_What to do_
According to the business news roundup below, by how many points did the Dow Jones Industrial Average fall on Tuesday?

_Document section_

◇ ◇ ◇ ◇ ◇

U.S. stocks dive on renewed fears of trade war, economic slowdown

U.S. stocks plummeted on Tuesday on disappointing bank earnings and growing skepticism about the temporary truce in the U.S.-China trade war. The Dow Jones Industrial Average fell by 799 points or 3.1 percent, while the broader S&P 500 index dropped by 3.2 percent and the tech-heavy Nasdaq Composite plunged by 3.8 percent. Shares of banking giants Citigroup, Morgan Stanley, and Capital One sank to 52-week lows. The yield on the three-year Treasury note rose above that of its five-year counterpart. Such a so-called yield curve inversion often signals a coming recession. U.S. stock markets are closed Wednesday, a day of mourning for former President George H.W. Bush, but futures point to a modest rebound on Thursday. [ABC News, CNBC]

2.

VW to stop developing new gas-powered cars after 2026

Volkswagen will develop its last generation of gas- and diesel-powered cars in 2026, the German automaker's strategy chief, Michael Jost, said Tuesday. "In the year 2026 will be the last product start on a combustion engine platform," Jost told the Handelsblatt automotive summit conference at VW's Wolfsburg, Germany, headquarters. Volkswagen has shifted its focus toward electric vehicles since its diesel-emissions cheating scandal erupted 2015, forcing the company to pay $31 billion in fines after installing software in diesel vehicles to fool emissions tests and hide excessive pollution. [Reuters, Bloomberg]

3.

Moonves obstructed sexual-misconduct investigation, report says

Ousted CBS chief executive Leslie Moonves destroyed evidence and misled investigators in an effort to protect his reputation and $120 million severance deal, according to a draft of a report lawyers prepared for the company's board reviewed by The New York Times. Moonves was once one of Hollywood's most influential executives, but he was forced to step down in September after numerous women accused him of sexual misconduct in and outside the workplace. Lawyers hired by the network said Moonves was "evasive and untruthful at times," and "deliberately lied about and minimized the extent of his sexual misconduct." His actions would justify denying him his lucrative severance package, the lawyers said. [The New York Times]

4.

◇ ◇ ◇ ◇ ◇

_Data_
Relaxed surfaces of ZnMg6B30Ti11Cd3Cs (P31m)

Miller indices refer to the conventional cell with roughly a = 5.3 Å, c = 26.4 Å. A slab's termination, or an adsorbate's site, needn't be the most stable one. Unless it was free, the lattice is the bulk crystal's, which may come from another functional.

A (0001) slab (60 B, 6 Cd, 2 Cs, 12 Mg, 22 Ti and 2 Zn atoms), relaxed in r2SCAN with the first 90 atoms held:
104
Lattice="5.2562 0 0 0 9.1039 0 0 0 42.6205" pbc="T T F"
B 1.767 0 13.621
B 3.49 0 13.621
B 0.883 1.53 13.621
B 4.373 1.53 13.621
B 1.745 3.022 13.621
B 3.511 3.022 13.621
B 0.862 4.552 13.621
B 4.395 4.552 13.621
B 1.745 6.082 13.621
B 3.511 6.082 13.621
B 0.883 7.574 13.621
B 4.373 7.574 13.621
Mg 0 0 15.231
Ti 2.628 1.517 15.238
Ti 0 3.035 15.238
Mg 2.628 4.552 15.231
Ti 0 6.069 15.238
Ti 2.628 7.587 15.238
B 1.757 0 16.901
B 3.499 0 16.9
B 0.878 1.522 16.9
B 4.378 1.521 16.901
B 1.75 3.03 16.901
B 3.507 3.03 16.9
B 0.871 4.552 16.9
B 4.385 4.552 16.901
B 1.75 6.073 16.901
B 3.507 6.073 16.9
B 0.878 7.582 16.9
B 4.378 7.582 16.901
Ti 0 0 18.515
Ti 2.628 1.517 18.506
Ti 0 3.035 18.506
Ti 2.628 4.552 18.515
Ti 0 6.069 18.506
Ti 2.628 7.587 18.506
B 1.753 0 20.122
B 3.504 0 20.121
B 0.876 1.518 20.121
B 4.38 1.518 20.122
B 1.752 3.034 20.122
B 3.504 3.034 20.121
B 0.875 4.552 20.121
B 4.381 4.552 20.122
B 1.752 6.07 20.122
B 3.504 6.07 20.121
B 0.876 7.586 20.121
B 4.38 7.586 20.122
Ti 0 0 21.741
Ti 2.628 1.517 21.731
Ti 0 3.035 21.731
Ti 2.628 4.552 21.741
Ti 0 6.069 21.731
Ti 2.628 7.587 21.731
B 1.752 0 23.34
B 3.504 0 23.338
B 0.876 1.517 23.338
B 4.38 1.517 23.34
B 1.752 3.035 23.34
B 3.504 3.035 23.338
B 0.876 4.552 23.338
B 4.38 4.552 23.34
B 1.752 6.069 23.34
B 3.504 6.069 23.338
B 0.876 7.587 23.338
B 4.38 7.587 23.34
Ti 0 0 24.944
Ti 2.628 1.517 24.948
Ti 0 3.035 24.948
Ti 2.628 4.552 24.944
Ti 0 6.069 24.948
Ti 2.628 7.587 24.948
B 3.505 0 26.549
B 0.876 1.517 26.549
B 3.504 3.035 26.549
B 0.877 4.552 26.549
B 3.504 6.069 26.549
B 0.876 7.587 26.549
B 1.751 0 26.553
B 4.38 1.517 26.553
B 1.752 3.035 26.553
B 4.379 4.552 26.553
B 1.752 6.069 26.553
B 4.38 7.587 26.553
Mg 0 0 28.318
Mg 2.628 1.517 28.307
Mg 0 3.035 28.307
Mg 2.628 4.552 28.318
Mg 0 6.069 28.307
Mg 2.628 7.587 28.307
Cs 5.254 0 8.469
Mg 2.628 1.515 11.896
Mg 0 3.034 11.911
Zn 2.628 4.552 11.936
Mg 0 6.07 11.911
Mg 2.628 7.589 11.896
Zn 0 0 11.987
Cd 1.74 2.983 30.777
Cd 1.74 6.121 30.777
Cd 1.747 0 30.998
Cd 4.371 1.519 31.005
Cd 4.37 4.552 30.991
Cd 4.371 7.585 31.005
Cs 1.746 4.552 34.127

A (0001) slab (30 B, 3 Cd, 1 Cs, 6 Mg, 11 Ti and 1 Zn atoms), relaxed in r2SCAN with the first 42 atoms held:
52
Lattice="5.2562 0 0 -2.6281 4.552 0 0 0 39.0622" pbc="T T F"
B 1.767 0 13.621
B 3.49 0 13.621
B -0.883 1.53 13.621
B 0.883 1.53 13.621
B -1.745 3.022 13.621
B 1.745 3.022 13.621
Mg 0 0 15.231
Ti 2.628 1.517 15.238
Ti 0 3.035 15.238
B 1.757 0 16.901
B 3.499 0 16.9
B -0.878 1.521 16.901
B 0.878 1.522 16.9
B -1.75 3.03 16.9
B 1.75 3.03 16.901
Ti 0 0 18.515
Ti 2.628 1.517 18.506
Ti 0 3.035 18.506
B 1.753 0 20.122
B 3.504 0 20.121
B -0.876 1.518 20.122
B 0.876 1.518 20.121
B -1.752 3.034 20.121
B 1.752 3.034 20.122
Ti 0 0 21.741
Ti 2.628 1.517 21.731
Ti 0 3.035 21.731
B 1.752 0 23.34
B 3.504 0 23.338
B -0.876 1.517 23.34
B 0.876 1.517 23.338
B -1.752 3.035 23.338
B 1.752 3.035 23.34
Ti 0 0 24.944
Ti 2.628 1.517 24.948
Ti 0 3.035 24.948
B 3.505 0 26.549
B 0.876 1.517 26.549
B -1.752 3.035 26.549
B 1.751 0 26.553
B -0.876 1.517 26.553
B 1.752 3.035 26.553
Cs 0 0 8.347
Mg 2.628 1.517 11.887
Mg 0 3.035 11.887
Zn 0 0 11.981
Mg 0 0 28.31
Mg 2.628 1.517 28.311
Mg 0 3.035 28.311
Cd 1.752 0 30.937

◇ ◇ ◇ ◇ ◇

_Result for this exercise_
799 points